The GOP governor declined to specify why a deal was out of reach but said “it’s fair to say people have different perspectives on what tax relief might look like.” He had previously said he wanted to ensure a tax cut would not jeopardize Michigan’s budget, and Democrats echoed those concerns Tuesday.

Snyder has long pushed for higher gasoline taxes and license plate fees to boost stagnant state transportation spending. He told reporters after a private meeting with House and Senate leaders that he would schedule no further talks “unless I see progress.”

“I tried to remind people when you do compromise, hopefully there’s a lot of things you like. But obviously when you have the differences in political perspectives, you’re going to have some parts of the package you probably don’t like very much,” he said. “Part of it’s saying, this is a win for all of us so let’s move forward.”

In May, voters soundly defeated a sales tax increase - backed by Snyder and proposed by the previous Republican-led Legislature - that would have triggered more money for roads, education and municipalities.

House Republicans passed a proposal the next month that would largely cut or shift spending while boosting the state’s 15-cents-a-gallon diesel tax to equal the 19-cent gasoline tax and gradually increasing both with inflation. In July, Senate Republicans voted to increase the gas tax and diesel tax to 34 cents and dedicate existing tax revenue to roads while also triggering income tax cuts if revenues rise by more than inflation.
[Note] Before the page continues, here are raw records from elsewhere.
C17H17NO5 (space group P-1)
functional: ML-r2SCAN+rVV10
hole mass: 11 m_e

Hg2CaSe3 (space group Imm2)
functional: ML-r2SCAN+rVV10
hole mass: 0.9 m_e

SrCaO2 (space group Pbcm)
functional: ML-r2SCAN+rVV10
hole mass: 1.9 m_e

SrK2GeS4 (space group I-42m)
functional: ML-DFT (r2SCAN)
hole mass: 1.7 m_e

Sn4OF6 (space group P212121)
functional: ML-DFT (r2SCAN)
hole mass: 2.6 m_e

ZrHSeBr (space group R3m)
functional: ML-r2SCAN+rVV10
hole mass: 0.8 m_e

CeRbCs2F6 (space group P2_1/c)
functional: ML-r2SCAN+U
hole mass: 48 m_e

TiSc3K3S8 (space group R-3m)
functional: ML-DFT (r2SCAN)
hole mass: 0.6 m_e

RuAlO4 (space group P2_1/c)
functional: ML-DFT (r2SCAN)
hole mass: 2.5 m_e

C7H14MgNaO6 (space group C222_1)
functional: ML-r2SCAN+rVV10
hole mass: 9 m_e

GeSbSe (space group Pnna)
functional: ML-DFT (r2SCAN)
hole mass: 1.2 m_e

EuSrBr4 (space group C2/m)
functional: ML-r2SCAN+rVV10
hole mass: 29 m_e

RbMnCl4·H2O (space group C2/c)
functional: ML-r2SCAN+U
hole mass: 5 m_e

Mn3As2 (space group Ibam)
functional: ML-r2SCAN+rVV10
hole mass: 0.9 m_e

Ba3LaInO6 (space group R-3c)
functional: ML-DFT (r2SCAN)
hole mass: 4 m_e

C26H26F2O2Ca (space group C2)
functional: ML-r2SCAN+rVV10
hole mass: 12 m_e

YBa2Sb3Te8 (space group P2_1/m)
functional: ML-r2SCAN+rVV10
hole mass: 0.5 m_e

RbPSeTe2 (space group Immm)
functional: ML-r2SCAN+rVV10
hole mass: 0.5 m_e

Na2BaZrF8 (space group I-4)
functional: ML-DFT (r2SCAN)
hole mass: 14 m_e

NbNa2CsO4 (space group Cm)
functional: ML-DFT (r2SCAN)
hole mass: 9 m_e

TlCsI4 (space group P2_1/c)
functional: ML-r2SCAN+rVV10
hole mass: 1.7 m_e

C15H12F2Tm2Se3 (space group Cc)
functional: ML-r2SCAN+rVV10
hole mass: 5 m_e

Li4SiGeS6 (space group C2/m), carriers: holes
functional: ML-HSE06 with spin-orbit coupling where it matters, averaged at 300 K, over all directions
mean hole mass in HSE06: 1.3 mₑ

CrPdLaO6 (space group P-31c)
functional: ML-DFT (r2SCAN)
hole mass: 5 m_e

RuSnCu2Zr2O10 (space group R-3c)
functional: ML-DFT (r2SCAN)
hole mass: 4 m_e

HfCuCoS4 (space group P-1)
functional: ML-DFT (r2SCAN)
hole mass: 1.0 m_e

HfRb2Se3 (space group Cmcm)
functional: ML-r2SCAN+rVV10
hole mass: 0.7 m_e

CuGdCaSe3 (space group Pnma)
functional: ML-r2SCAN+rVV10
hole mass: 1.0 m_e

Sc15FeO24 (space group R-3)
functional: ML-DFT (r2SCAN)
hole mass: 11 m_e

VUCs4I3Br9 (space group P6_3)
functional: ML-r2SCAN+U+rVV10
hole mass: 9 m_e

NiCr3Mn2PuSr3O15 (space group C2/m)
functional: ML-r2SCAN+U
hole mass: 4 m_e

MgNaAs3O9 (space group Amm2)
functional: ML-r2SCAN+U
hole mass: 3.0 m_e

Snyder and legislative leaders recently discussed an unspecified $800 million increase in fuel taxes and vehicle fees and a shift of $400 million from other spending.

“A lot of progress has been made, but there’s still some outstanding, very thorny issues that are difficult to resolve,” said Democratic House Minority Leader Tim Greimel, who also refused to elaborate on closed-door discussions. In a later interview with The Associated Press, he raised concerns about pairing a permanent $400 million annual transfer from the general fund to roads with an income tax cut that he said would “disproportionately benefit the wealthy and well-connected.”

GOP Senate Majority Leader Arlan Meekhof said in a statement that “taxpayers deserve long-term tax relief, especially when we are seeking additional resources to fund our roads.”

Some rank-and-file Democrats, whose votes likely would be needed for fuel tax increases, have wanted assurances that a petition drive to rescind the state’s 50-year-old prevailing wage law will not be approved by the Legislature and instead go to voters in 2016. But that was not a sticking point in leadership-level talks.

Though all sides committed to continue working toward an agreement, the stalled negotiations were a discouraging sign.

“At what point do you determine that something is not going to come together?” asked Republican House Speaker Kevin Cotter.